For most single-container pods, starting an interactive terminal session can be achieved using:
kubectl exec -it <pod-name> -- /bin/bash
Print the logs for a container in a pod:
kubectl logs -c <container-name> <pod-name>
Copy local file from a developer machine in a remote pod in a specific container:
kubectl cp <file-location-local-machine> <some-pod>:<target-folder-location> -c <specific-container>
Perform a rolling update (Kubernetes default), set the image of the container to a new version for a particular deployment:
kubectl set image deployment/<deployment-name> <container-name>=image:<new-image-version>
Tools#
Dashboard#
Web dashboards are available to monitor status of your cluster. These dashboards are typically a good first approach to understanding a Kubernetes cluster. For developers new to this technology, it provides visual access to all cluster components and resources. For a production deployment based on Red Hat OpenShift, the OpenShift Web Console provides monitoring capabilities for each of your pods, including hardware usage and possible warning or errors.

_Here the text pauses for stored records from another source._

Simulation summary

compound & symmetry & case & functional & remark & result & experiment \\
\hline
GeSb2Se4 & - & sheet, under +2.4% of biaxial strain in its plane & r2SCAN meta-GGA & doubtful & VBM depth below vacuum 5.97 eV & - \\
Ca₂HN (112̄0) & No. 164 & 3.5 Å film & DFT (PBE) & - & VBM depth below vacuum 1.54 eV & - \\
rock-salt SnTe & Fm-3m & Br substituting for Te, 1 in 16 & revTPSS & doubtful: it includes the strain energy of another functional's geometry & energy of substitution 0.17 eV & - \\
hcp Cu & P63/mmc & - & DFT (PBEsol) & - & DOS near EF (about ±0.2 eV) 0.323 states/eV per atom & - \\
AlGaN₂ (112̄0) & No. 156 & 6.3 Å film & HSE06@PBE & - & calculated bandgap energy 3.41 eV & - \\
CdZnS2 & P3m1 & (11-20) surface, 7.9 Å film & HSE06@PBE & - & calculated minimum direct band gap 3.139 eV & - \\
BN & Fmm2 & - & revPBE & - & calculated minimum direct band gap 4.561 eV & BN (hexagonal (layered), P63/mmc): smallest direct gap 6.42 eV (film, 300 K, photocurrent excitation spectroscopy) \\
YAl3N4 & C2/m & (100) surface, 9.9 Å film & MACE-MPA-0 (machine-learned potential) & - & specific surface energy 1.67 J/m2 & - \\
MoSSe & No. 12 & sheet, 1 layer & r2SCAN+rVV10 & doubtful: it includes the strain energy of another functional's geometry & formation energy -0.84 eV atom⁻¹ & - \\
δ′-NNb & No. 194 & - & r2SCAN meta-GGA & - & DOS near EF (about ±0.2 eV) 0.174 states/eV per atom; avg. Fermi velocity vF 4.848 10⁵ m/s & - \\
hexagonal NTa₂ & No. 162 & - & DFT (PBE) & - & bulk modulus K 283 GPa & NTa2 (phase not stated): bulk modulus 360 GPa \\
NbPb₂ & No. 180 & Mo_Nb, 11.1% Mo & r2SCAN meta-GGA & - & a-axis lattice constant 5.609 angstrom; c lattice constant 7.612 angstrom; average distance from the dopant site to its 10 nearest neighbors 3.123 angstrom; per-atom volume change ΔV/V0 -0.486 % & - \\
zinc-blende InN & - & Ge_N, 1 in 16 & revTPSS & doubtful: it includes the strain energy of another functional's geometry & energy of substitution 2.33 eV & - \\
O₅RuW & No. 38 & N_O (next to 2 W), 20% N & DFT (PBE) & - & DOS near EF (about ±0.4 eV) 0.420 states/eV per atom & - \\
Ge₇Sn & No. 156 & Bi_Sn, 1 in 4 & DFT (PBE) & doubtful: it includes the strain energy of another functional's geometry & energy of substitution 0.65 eV & - \\
NbTa & No. 221 & - & r2SCAN meta-GGA & - & DOS near EF (about ±0.4 eV) 1.307 states/eV per atom; VRH shear modulus G 49.87 GPa; E_Hill 137.6 GPa; alloy formation energy referenced to the Im3̄m phases of niobium and tantalum 2.124 meV/atom; Poisson's ratio νH in the Hill approximation 0.379; aggregate compressional wave velocity VP 4.512 km s⁻¹ & - \\
SeTeW & No. 186 & sheet, 1 layer & HSE06@PBE & - & calculated bandgap energy 1.72 eV & - \\
NbW (010) & No. 65 & 6.8 Å film & DFT (PBE) & - & work function Φ 4.67 eV & - \\
O₃SiZn (100) & No. 12 & 14.9 Å film & revPBE & - & VBM depth below vacuum 6.13 eV & - \\
L12 LaPd₃ (111) & - & 7.3 Å film & DFT (PBE) & - & work function Φ 3.61 eV & - \\
Al₅IrNi₂Ru₂ (110) & No. 99 & 8.4 Å film & PET-OMat-S (machine-learned potential) & - & specific surface energy 1.88 J/m2 & - \\
CHf & No. 186 & B_C (4-fold site), 1 in 16 & DFT (PBEsol) & - & a-axis lattice constant 3.754 angstrom; c lattice constant 9.277 angstrom; average distance from the dopant site to its 4 nearest neighbors 2.376 angstrom; per-atom volume change ΔV/V0 -0.028 % & - \\
MoO₆W & No. 6 & sheet, 1 layer & optB86b-vdW & doubtful & EA 7.68 eV & - \\
In₆SSe₃Te₂ & No. 8 & sheet, 2 layers & r2SCAN+D3(BJ) & - & VBM depth below vacuum 5.69 eV & - \\
GaAl & Aem2 & (100) surface, 9.1 Å film & DFT (PBE) & - & calculated bandgap energy 0.00 eV & - \\
NiSi2P3 & - & (010) film, about 11 Å thick (on the ordered crystal's own axes), with As for the outermost P & DFT (PBEsol) & - & mean NN distance 2.272 angstrom; z_max − z_min of the atomic positions 10.36 angstrom; distance from a substituted site to the nearest host atom in the film 2.329 angstrom & - \\
L12 Pt₃Zn (111) & - & 4.5 Å film & DFT (PBEsol) & - & work function Φ 5.37 eV & - \\
MoN & - & (11-20) film, about 7 Å thick & r2SCAN meta-GGA & - & DOS at the Fermi level 0.662 states/eV per atom & - \\
CdIn₄O₈Zn & No. 119 & Ga_In, 1 in 8 & SevenNet-l3i5 (machine-learned potential) & - & energy of substitution -0.51 eV & - \\
B2 AlRu & - & - & DFT (PBEsol) & - & a-axis lattice constant 2.976 angstrom; theoretical density 8.066 g/cm^3; mean NN distance 2.577 angstrom; average distance from Al to its 8 nearest neighbors 2.577 angstrom & a = 2.992 Å (quoted from Fleischer et al.), density 7.87 g/cm³ (CsCl type (B2), theoretical density) \\
AsGa₆N₅ & No. 157 & Ge_Ga (site 2 of 3), 1 in 18 & DFT (PBE) & - & energy of substitution 1.79 eV & - \\
Cd₅HgS₆ (010) & No. 8 & 6.3 Å film & DFT (PBE) & - & VBM depth below vacuum 5.78 eV & - \\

For a Local Developer Setup using Cloud Native Stack, the Kubernetes dashboard can be installed on your Ubuntu machine. Refer to Kubernetes Web UI Dashboard for more details.
K9s#
K9s
is an open-source tool providing a basic user interface that wraps around
kubectl commands. This allows you to monitor the status of your Kubernetes
cluster, check the logs, or even exec into a container with a friendly interface.

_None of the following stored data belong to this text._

Calculated properties

With r²SCAN, we obtain for MnCo₃Ge₂ in P3̄m1 a density of 8.89 g cm⁻³, an E_compound − E_competing phases of 52 meV per atom, a cohesive energy per atom of 4.36 eV/atom and a total DOS at the Fermi energy of 0.30 per eV per atom.

With r²SCAN, we obtain for 8H-zinc(II) sulfide a density of 4.13 g cm⁻³, an E_compound − E_competing phases of -599 meV per atom and a cohesive energy per atom of 3.19 eV/atom. In experiments on ZnS (phase not stated), the cohesive energy is 602 kJ/mol, or 3.12 eV per atom (heats of formation). In experiments on ZnS (wurtzite, P63mc), the density is 4.03 g/cm³.

Calculations on ScSe₅ in Cmcm with r²SCAN yield a density of 4.52 g cm⁻³, an E_compound − E_competing phases of 130 meV per atom, a cohesive energy per atom of 3.47 eV/atom and a total DOS at the Fermi energy of 0.23 per eV per atom.

Calculations on BaMg₂O₃ in P3̄m1 with r²SCAN yield a density of 5.11 g cm⁻³, an E_compound − E_competing phases of 339 meV per atom and a cohesive energy per atom of 4.90 eV/atom.

Calculations on YZr5N6 in P-3m1 with r²SCAN yield a density of 7.02 g cm⁻³, an E_compound − E_competing phases of 15 meV per atom, a cohesive energy per atom of 7.05 eV/atom and a total DOS at the Fermi energy of 0.28 per eV per atom.

Calculations on MgCdO₂ in R3̄m with r²SCAN yield a density of 6.27 g cm⁻³, an E_compound − E_competing phases of 59 meV per atom and a cohesive energy per atom of 4.17 eV/atom.

Calculations on TiBe in Pm3̄m with r²SCAN yield a density of 3.76 g cm⁻³, an E_compound − E_competing phases of 27 meV per atom, a cohesive energy per atom of 4.40 eV/atom and a total DOS at the Fermi energy of 0.24 per eV per atom.

Calculations on Zn₂SnS₄ in I4̄ with r²SCAN yield a density of 4.00 g cm⁻³, an E_compound − E_competing phases of 45 meV per atom and a cohesive energy per atom of 3.30 eV/atom.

Install k9s using the following commands:
wget https://github.com/derailed/k9s/releases/latest/download/k9s_linux_amd64.deb
sudo apt install ./k9s_linux_amd64.deb
rm k9s_linux_amd64.deb
Verify the installation:
k9s version
____ __ ________
| |/ / __ \______
| /\____ / ___/
| \ \ / /\___ \
|____|\__ \/____//____ /
\/ \/
Version: v0.40.5
Commit: af8aa5fc41b3db202941a264a3011f490bede97b
Date: 2025-02-18T15:51:42Z
To launch k9s:
k9s
This opens the interactive UI showing running pods in the default namespace. After you are
in the k9s UI, you can access the different kubectl commands with a contextual menu.
Access node description:
:nodes
List pods:
:pods
Deployments:
:deployment
Services:
:svc
Replica sets:
:replicaset
NetworkAttachmentDefinition custom resource definition:
:net-attach-def
Persistent volumes:
:pv
Persistent Volume Claims:
:pvc
For each command, a different contextual menu appears. For example, see the following screenshot of the pods screen, where Ctrl+D can be used to delete a pod and S can be used to SSH into a pod.
For a list of commands, refer to the k9s documentation.
Helm Dashboard#
Holoscan for Media tools include Helm Dashboard, which provides
a basic web UI for deployment of subsequent Helm charts to the cluster, based on Komodor’s Helm Dashboard project.
The web UI allows to add software repositories to load software from, such as http://helm.ngc.nvidia.com/nvidia/holoscan-for-media
or any private repositories.
A view is dedicated to installed pods.
After clicking the name of a pod, its configuration can be changed using the visual interface instead of Helm command line interface.